• Task statement
Using the post about Google BigQuery fees, state the price its writer saw when checking on Sep 13, 2013.

━━━ Page excerpt

I'm a Phd student from Singapore Management University. Currently I'm working in Carnegie Mellon University on a research project which needs the historical events from Github Archive (http://www.githubarchive.org/). I noticed that Google Bigquery has Github Archive data. So I run a program to crawl data using Google Bigquery service.
I just found that the price of Google bigquery shows on the console is not updated in real-time... While I started running the program for a few hours, the fee was only 4 dollar plus, so I thought the price is reasonable and I kept running the program. After 1~2 days, I checked the price again on Sep 13, 2013, the price became 1388$...I therefore immediately stopped using Google bigquery service. And just now I checked the price again, it turns out I need to pay 4179$...
It is my fault that I didn't realize I need to pay this big amount of money for executing queries and obtaining data from Google bigquery.
This project is only for research, not for commercial purpose. I would like to know whether it is possible to waive the fee. I really need [Google Bigquery team]'s kindly help.

━━━━━━
━━━ Supplied material

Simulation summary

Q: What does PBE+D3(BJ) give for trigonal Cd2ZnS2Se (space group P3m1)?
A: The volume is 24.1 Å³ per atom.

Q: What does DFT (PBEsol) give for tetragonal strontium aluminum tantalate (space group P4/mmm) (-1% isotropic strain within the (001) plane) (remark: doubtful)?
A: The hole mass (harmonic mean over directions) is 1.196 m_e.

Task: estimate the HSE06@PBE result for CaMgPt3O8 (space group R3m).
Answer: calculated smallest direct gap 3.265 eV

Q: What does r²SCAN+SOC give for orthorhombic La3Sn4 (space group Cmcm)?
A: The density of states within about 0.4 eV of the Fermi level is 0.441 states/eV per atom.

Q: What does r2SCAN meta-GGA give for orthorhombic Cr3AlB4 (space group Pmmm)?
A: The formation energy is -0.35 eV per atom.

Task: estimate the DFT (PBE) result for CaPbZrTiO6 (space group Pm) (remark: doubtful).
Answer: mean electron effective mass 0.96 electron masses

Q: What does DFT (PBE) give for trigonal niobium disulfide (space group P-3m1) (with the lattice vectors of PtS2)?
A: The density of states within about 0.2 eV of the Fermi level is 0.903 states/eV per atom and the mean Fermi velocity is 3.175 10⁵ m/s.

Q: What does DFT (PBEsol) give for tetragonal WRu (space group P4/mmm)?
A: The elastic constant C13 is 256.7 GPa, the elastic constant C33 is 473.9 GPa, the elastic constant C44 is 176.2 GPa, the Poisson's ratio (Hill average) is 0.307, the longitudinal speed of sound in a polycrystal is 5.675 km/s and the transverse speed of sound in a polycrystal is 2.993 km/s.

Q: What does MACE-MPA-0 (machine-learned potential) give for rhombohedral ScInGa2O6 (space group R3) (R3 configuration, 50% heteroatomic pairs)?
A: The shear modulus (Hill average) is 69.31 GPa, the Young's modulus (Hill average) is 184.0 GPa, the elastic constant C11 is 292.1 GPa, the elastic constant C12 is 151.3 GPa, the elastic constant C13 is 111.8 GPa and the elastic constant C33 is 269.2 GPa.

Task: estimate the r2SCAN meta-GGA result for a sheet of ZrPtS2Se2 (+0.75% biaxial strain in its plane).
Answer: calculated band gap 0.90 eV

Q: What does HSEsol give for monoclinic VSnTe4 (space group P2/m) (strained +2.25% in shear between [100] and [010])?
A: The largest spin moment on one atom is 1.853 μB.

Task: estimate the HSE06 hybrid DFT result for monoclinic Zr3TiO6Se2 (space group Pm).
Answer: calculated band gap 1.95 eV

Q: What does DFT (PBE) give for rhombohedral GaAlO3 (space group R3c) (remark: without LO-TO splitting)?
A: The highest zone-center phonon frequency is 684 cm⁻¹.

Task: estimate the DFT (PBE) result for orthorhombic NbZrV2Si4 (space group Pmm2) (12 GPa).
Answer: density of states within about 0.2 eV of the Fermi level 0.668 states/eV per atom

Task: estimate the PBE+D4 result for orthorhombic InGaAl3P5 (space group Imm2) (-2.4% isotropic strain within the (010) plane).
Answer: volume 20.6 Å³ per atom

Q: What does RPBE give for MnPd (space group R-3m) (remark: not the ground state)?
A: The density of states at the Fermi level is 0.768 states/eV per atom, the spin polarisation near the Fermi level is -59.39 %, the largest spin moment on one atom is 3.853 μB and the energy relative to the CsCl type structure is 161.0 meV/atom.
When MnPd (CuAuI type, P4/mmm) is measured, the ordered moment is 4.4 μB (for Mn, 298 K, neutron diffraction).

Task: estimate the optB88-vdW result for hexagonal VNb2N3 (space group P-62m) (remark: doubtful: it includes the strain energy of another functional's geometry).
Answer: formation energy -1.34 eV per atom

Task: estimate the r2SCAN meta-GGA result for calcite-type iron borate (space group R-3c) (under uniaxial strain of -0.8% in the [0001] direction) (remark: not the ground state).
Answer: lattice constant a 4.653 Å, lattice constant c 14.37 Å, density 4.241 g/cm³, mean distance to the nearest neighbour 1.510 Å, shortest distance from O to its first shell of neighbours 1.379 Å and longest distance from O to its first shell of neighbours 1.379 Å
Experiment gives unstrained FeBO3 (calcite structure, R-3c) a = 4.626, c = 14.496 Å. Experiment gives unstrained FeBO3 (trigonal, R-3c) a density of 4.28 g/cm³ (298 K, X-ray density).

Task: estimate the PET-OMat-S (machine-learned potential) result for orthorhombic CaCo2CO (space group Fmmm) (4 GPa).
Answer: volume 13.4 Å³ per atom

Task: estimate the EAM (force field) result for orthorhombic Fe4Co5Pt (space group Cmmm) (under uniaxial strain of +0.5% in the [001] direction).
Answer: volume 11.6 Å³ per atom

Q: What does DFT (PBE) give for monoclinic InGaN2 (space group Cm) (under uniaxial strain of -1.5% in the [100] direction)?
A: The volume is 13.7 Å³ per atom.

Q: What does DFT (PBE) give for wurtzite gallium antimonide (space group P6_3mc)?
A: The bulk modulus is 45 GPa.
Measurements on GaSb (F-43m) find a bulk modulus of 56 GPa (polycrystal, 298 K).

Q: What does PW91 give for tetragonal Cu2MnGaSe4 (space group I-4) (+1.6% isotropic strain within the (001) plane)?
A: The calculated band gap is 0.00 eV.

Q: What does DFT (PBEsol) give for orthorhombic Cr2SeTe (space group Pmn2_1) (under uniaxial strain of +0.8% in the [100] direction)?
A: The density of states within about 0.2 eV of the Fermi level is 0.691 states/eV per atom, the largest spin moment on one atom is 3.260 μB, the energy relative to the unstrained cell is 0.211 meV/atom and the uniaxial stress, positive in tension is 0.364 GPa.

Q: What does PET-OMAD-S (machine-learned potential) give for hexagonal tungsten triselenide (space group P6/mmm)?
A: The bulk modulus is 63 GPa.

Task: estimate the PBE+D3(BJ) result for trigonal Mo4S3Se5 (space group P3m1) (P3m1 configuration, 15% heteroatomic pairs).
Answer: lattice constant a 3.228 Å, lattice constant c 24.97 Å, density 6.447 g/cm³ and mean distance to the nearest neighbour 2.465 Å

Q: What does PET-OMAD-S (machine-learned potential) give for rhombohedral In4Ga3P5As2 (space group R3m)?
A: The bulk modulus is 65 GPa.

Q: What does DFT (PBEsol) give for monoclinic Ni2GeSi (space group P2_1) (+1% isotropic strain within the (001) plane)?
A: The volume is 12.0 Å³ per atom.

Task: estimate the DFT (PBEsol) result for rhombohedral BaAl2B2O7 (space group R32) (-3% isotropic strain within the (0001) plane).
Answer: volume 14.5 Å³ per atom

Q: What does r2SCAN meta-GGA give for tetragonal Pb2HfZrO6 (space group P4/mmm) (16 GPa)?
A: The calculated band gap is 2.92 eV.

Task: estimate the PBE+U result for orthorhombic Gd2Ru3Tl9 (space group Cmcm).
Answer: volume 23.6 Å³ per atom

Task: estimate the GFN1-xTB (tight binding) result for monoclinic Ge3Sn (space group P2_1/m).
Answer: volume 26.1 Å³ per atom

━━━━━━

• Task solution
1388$